A Southland independent farm consultant, Mo Topham, says ‘demystifying’ OverseerFM for farmers is key to its successful use.
The software tool was designed to measure and regulate nutritent loss from farms. However, chief executive Dr Caroline Read says it's not surprising that Overseer has ended up in a bad space. She says this is primarily because it is being used by some regional councils as a regulatory tool, which it was never designed to be.
Read's comments come amidst ongoing debate about the place of Overseer as a tool to assist farmers determine N loss as part of their farm management plans. There have been calls for Overseer to be scrapped altogether, and a recent comprehensive review of it questioned its veracity to be embedded as a regulatory tool.
The overall collective reaction seems to have sided with the notion of keeping Overseer, upgrading it and better defining exactly what it's capable of doing and not doing.

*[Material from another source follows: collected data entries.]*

* NbTiSe4 (space group Pmn21): MACE-MPA-0 (machine-learned potential) VRH shear modulus G 42.33 GPa, VRH-averaged elastic modulus E 99.44 GPa, isotropic Poisson ratio (VRH) 0.174, longitudinal sound velocity vl (polycrystalline) 4.329 km s⁻¹, polycrystalline transverse sound velocity 2.719 km s⁻¹, elastic Debye temperature θD 317.7 K
* rhombohedral Sc₃BiO₆ (space group R3), +1% uniaxial strain along [0001]: GGA-PBEsol a-axis lattice constant 5.486 Å, length of lattice vector c 14.50 Å, density 5.800 g/cc, average distance from each atom to its closest neighbor 2.092 Å, shortest Sc nearest-neighbour distance 2.038 Å, longest center-to-vertex distance in the Sc coordination polyhedron 2.203 Å
* 2H-AlN, +1.6% biaxial strain in the (10-10) plane, other dimensions held: CHGNet 0.3.0+D3(BJ) (machine-learned potential) strain energy 6.923 meV/atom, average in-plane stress (tensile positive) 6.891 GPa
* rhombohedral InGaPAs (space group R3m), -1% biaxial strain in the (0001) plane: GGA-PBE lowest optical phonon frequency at Γ (imaginary shown as negative) 55.61 1/cm
* GdCu5 (space group P6/mmm), +1% uniaxial strain along [11-20]: SevenNet-0 (machine-learned potential) strain energy 0.418 meV/atom, axial stress under uniaxial loading (tensile positive) 0.883 GPa
* rhombohedral LaGaO₃ (space group R3̄c), +0.75% biaxial strain in the (0001) plane: GGA-PBEsol a-axis lattice constant 5.568 Å, length of lattice vector c 13.21 Å, density 7.211 g/cc, average distance from each atom to its closest neighbor 2.069 Å, shortest Ga nearest-neighbour distance 1.985 Å, longest center-to-vertex distance in the Ga coordination polyhedron 1.985 Å; vs observed: unstrained LaGaO3 (high-temperature, LaAlO3 type, R-3c): a = 5.579, c = 13.54 Å (high-temperature phase, hexagonal axes); unstrained LaGaO3 (perovskite, Pnma): density = 7.208 g/cm³ (from unit-cell volume)
* antifluorite Na2Se (space group Fm-3m), -1% biaxial strain in the (110) plane: DFT-LDA strain energy 0.976 meV/atom, average in-plane stress (tensile positive) -0.589 GPa
* hexagonal LaOs₃Sn₂ (space group P6/mmm): PBE+rVV10L density of states N(E) averaged over approximately EF ± 0.2 eV 1.180 states/eV per atom
* AgCuGeSe3 (space group Cm): revTPSS (remark: doubtful: it includes the strain energy of another functional's geometry) formation enthalpy -0.1 eV atom⁻¹
* La2TiScO6 (space group P4/mmm): SevenNet-0 (machine-learned potential) volume 13 A^3/atom
* orthorhombic Na₃Sb (space group Pmm2), +1.6% uniaxial strain along [010]: r2SCAN meta-GGA volume 29 A^3/atom; vs observed: unstrained Na3Sb (P63/mmc): volume = 29.48 Å³/atom (diffraction)
* orthorhombic MgZn₃O₄ (space group Pmm2), +0.75% biaxial strain in the (001) plane: MACE-MPA-0+D3(BJ) (machine-learned potential) volume 12 A^3/atom
* rhombohedral Ga₇P₄As₃ (space group R3m): GFN1-xTB (tight binding) compression modulus 63 GPa
* rhombohedral Li₂ClI (space group R3̄m), -1.2% biaxial strain in the (10-10) plane: DFT-LDA computed band-gap energy 3.1 eV
* wurtzite GaAs: GGA-PBE volume 24 A^3/atom; vs observed: GaAs (F-43m): volume = 22.59 Å³/atom (diffraction)
* orthorhombic Ni₃GeSi₂ (space group Pmm2), +1% biaxial strain in the (001) plane: GGA-PBE longest center-to-vertex distance in the Ni coordination polyhedron 2.742 Å, relative change in the (001) interplanar spacing -0.519 %
* tetragonal K₂TaSbO₆ (space group P4/mmm): PET-OMat-S (machine-learned potential) volume 13 A^3/atom
* B4 MgO, -1.5% biaxial strain in the (11-20) plane: MACE-MPA-0 (machine-learned potential) lowest optical phonon frequency at Γ (imaginary shown as negative) 180.4 1/cm
* MoB4 (space group Immm): GGA-PBE density of states N(E) averaged over approximately EF ± 0.2 eV 0.084 states/eV per atom
* lisitsynite (KBSi₂O₆), +1.5% uniaxial strain along [001]: GGA-PBEsol strain energy 1.140 meV/atom, axial stress under uniaxial loading (tensile positive) 2.069 GPa
* monoclinic SnMgGe₂N₄ (space group Cm): GGA-PBE effective mass of electrons 0.57 mₑ
* trigonal Ti₂Si₃C₅ (space group P3m1), at 2 GPa: r2SCAN meta-GGA computed minimum direct band gap 1.481 eV
* cubic NaS (space group Pm3̄m): PET-OMat-S (machine-learned potential) volume 20 A^3/atom; vs observed: NaS (R-3m): volume = 26.23 Å³/atom (diffraction)
* trigonal MnTiPSb (space group P3m1), at 2 GPa: GGA-PBEsol a-axis lattice constant 3.447 Å, length of lattice vector c 6.343 Å, density 6.503 g/cc, average distance from each atom to its closest neighbor 2.438 Å, mean distance between the titanium site and the 3 closest atoms 2.472 Å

Read says Overseer is certainly not broken as some people would suggest and says many simply don't understand it.
"The Science Advisory Panel (SAP) that recently reviewed it didn't have real clarity about what they were assessing Overseer against.

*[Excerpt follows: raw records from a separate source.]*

First-principles data

Formula, Space group, Case, Theory, Remark, Result, experimental value
O6 Sr2 Ti1 Zr1, #99, -, AM05, -, calculated band gap 1.94 eV, -
Hf1 N4 Ti1 Zr2, #12, uniaxial strain ∥ [001]: +1%, SCAN, -, density of states within about 0.2 eV of the Fermi level 0.365 states/eV per atom, -
La2 O6 Pb1 Sn1, #123, -, vdW-DF-C09, -, volume 15.6 Å³ per atom, -
Li7TaO6, R3, +4.5% uniaxial strain along [0001], AM05, doubtful, hole mass (harmonic mean over directions) 1.354 m_e, -
TaGeC2, P63mc, -, PBE, without LO-TO splitting, top optical phonon 634 cm⁻¹, -
TiMo, Cmmm, at 4 GPa, PBE, -, lattice constant a 3.150 Å; lattice constant b 4.635 Å; lattice constant c 4.274 Å; density 7.654 g/cm³; mean distance to the nearest neighbour 2.655 Å; shortest distance from Ti to its first shell of neighbours 2.655 Å, -
Ba1 O6 Sr1 Ti2, #99, +3% (001) biaxial strain, optB88-vdW, -, calculated smallest direct gap 2.009 eV, "Ba1 O6 Sr1 Ti2 (alloy, Pm-3m): smallest direct gap = 3.96 eV (film, optical transmittance)"
Mg1 O4 Sn3, #99, -, LDA, -, mean electron mass 0.50 electron masses, -
ReSSe, P-3m1, -, LDA, -, volume 17.5 Å³ per atom, -
MoSi2-type AlAu2, #139, -, PBEsol, without LO-TO splitting, top optical phonon 202 cm⁻¹, -
As1 Br1 Mo1, #187, -, LAK, doubtful: it includes the strain energy of another functional's geometry, energy of formation 0.01 eV per atom, -
C1 Hf1, #225, at the lattice parameters of TiC, AM05, -, calculated band gap 0.00 eV, -
AlTaO4, I41md, -, r2SCAN, -, calculated band gap 3.17 eV, -
BaPb, Cmcm, -, PBEsol, doubtful, mean Fermi velocity 3.628 10⁵ m/s, -
anatase-type ZrO2, I41/amd, "+3% uniaxial strain along [001], other dimensions held", r2SCAN, -, "energy relative to the unstrained cell 7.966 meV/atom; uniaxial stress, positive in tension 6.544 GPa", -
VSnSe4, P-3m1, spins alternating (10-10) planes, PBE+D3(BJ), -, density of states within about 0.4 eV of the Fermi level 0.576 states/eV per atom; largest spin moment on one atom 1.140 μB; energy relative to the ferromagnetic start 67.42 meV per V atom, -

"They essentially came out and said it didn't provide you with a really highly accurate real time measure of N loss," she told Rural News.
"I couldn't agree more. It doesn't do that and the way it's structured, it is never going to do that."
She adds if people have a need for a real time measuring tool for regulation, that's not Overseer.
"And good luck to someone building a tool like that with the data avaiable."
Read says looking back on the history of Overseer, it seems that one of the problems was that because it had an amalgam of owners - Ag Research, MPI and the fertiliser industry - there was no real spokesperson for it. She says it was initially aimed at pastoral farmers and later modified to include the arable sector and mixed farming, plus commercial growing.
"Then the regional councils thought it was something they could use and everyone said 'yes'."
She says, at that point, Overseer rose in status from being a good farm management tool to suddenly finding itself incorporated into law by being embedded into regional council plans - despite strident opposition from farming groups. Read claims that scientists associated with Overseer at the time gave expert evidence at hearings where it was being promoted to clearly state its capabilities and limitations. But it appears that their evidence and advice fell on deaf ears.
In 2016 a company, Overseer Limited, was established to run the software tool. Read says one of the first things she initiated was appointing a qualified planner to write a document that simply explained the best ways to use Overseer.
She says this was to point out that it is a really useful tool if used in the broader sense to help underpin good nitrogen management plans for farms.
"But it is not about determining an exact leaching number from a farm."
Where To Now?
Dr Caroline Read says Overseer is anything but broken and the company is keen to retain the simple structure of the product so that it can be continually upgraded and redeveloped for the future needs of the primary sector.
"Last year we have had three module upgrades and so we are continually upgrading it," she told Rural News. "So when we added urea inhibitors we made changes and when we added plantain we made changes to effects it might have on nitrate leaching."
She says they are constantly aiming to add things into the model to give farmers more options to choose from.
"In order to do that, you need to keep the modelling as simple as possible so that you have got the greatest amount of flexibility to manoeuvre."
Read says using Overseer as a regulatory tool that produces a specific number is not a good use of the tool. She says the aim is to help farmers meet regulatory targets and for regional councils to have confidence in those proposals.
"As I see it, Overseer may be one of multiple tools used to support regional councils to make good decisions and enable farmers and regulators to engage and for everyone to understand why decisions are made."